Moreover, there is this new agency—and I'll go back to you, Mr. Pugliese. In fact, we are going to add a large debt to a system which is already lacking in funding and money. Who is going to pay? Once again, it will be the passengers, and the government, which has a $20-billion debt.
It would seem that we agree on the objective of having an efficient agency, but how can we make sure that it won't be a big indebted white elephant and that we won't in the end have worse service than we have now? That is my big concern given the way things are developing. As my colleague said, aren't we giving the government a blank cheque to obtain a lesser level of service?
Mr. Bergamini, how can we put this bill back on the rails? Are there amendments that would ensure that your absolutely legitimate concerns are heard? This will have an impact on taxpayers, and on people who buy airplane tickets, who may be taken for a ride and be the victims.
Thank you very much for your question.
First, it's important to say that we absolutely share the same objectives, 100%. To us, the departure point has to be negotiation. We are not convinced that going to the negotiating table with a ready-made bill will give us the leeway or leverage needed to arrive at the results we all want.
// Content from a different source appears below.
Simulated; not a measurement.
{"formula": "InP", "space_group": "F-43m", "property": "the optical frequencies, with the atoms that move in each", "method": {"name": "lattice dynamics at Γ, starting from the crystal as relaxed in vdW-DF-cx", "program": "VASP 6.6.1", "run_in": "vdW-DF-cx", "as_run": ["VASP calculated the vibrations at Γ from displacements in vdW-DF-cx, for the relaxed crystal."], "in_general": "The harmonic frequencies at the zone centre of the primitive cell are calculated in the ground state's own method and magnetic order, for a metal or an insulator. They leave out the longitudinal shift, anharmonicity and the rest of the zone, so they can't show that a crystal is stable. Against 15 or more crystals' measurements, r²SCAN's and HSE06's highest frequency was typically 2 or 3% off, more if soft. Our DFT code gives the force constants, or VASP the forces on displaced atoms, from which our own scripts take them. The scripts impose the crystal's symmetry and the acoustic sum rule, and find the modes."}, "notes": ["VASP calculated the vibrations at Γ from displacements in vdW-DF-cx, for the relaxed crystal."], "structure": {"cell": {"a": 5.894}, "sites": [["In", "4a", 0, 0, 0], ["P", "4c", 0.25, 0.25, 0.25]], "relaxed_in": "vdW-DF-cx", "starting_structure": "a measured one from the Crystallography Open Database"}, "values": {"lowest_optical_vibration_at_Γ_in_cm⁻¹": 295, "highest_vibration_at_Γ_without_the_longitudinal_shift_in_cm⁻¹": 295}, "notes_on_the_results": {"notes": ["Optical vibrations at Γ in cm⁻¹: 295 (×3). Its kinetic energy is 79% P and 21% In. In a polar crystal these are the transverse frequencies.", "Each element's frequency in cm⁻¹, if one of its atoms moved in every primitive cell, all in step, with the other atoms held, as a root mean square over sites and directions: In 136 and P 262. The root mean square of all the frequencies at Γ, with the three acoustic ones as zero, is 208 cm⁻¹."]}, "run_times": {"this_calculation": ["VASP, vdW-DF-cx forces in one displaced cell for Γ phonons, 2 runs (2 atoms, 9×9×9 k-mesh): 31 to 32 s each on 16 vCPUs (AMD EPYC)."]}}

With regard to the amendments, you are procedural experts. We are not. We know there are limits to what the committee can do. We don't have a problem with framework legislation, but you must remove predetermined factors in the transition transfers.
In our opinion, this must come from negotiations. You have to remove the elements that put the federal government in an absolutely undue position of strength on the verge of negotiations, and then we will be able to sit at the table. However, if the government asks us to go to the negotiating table and it has all the cards, I think there is a problem.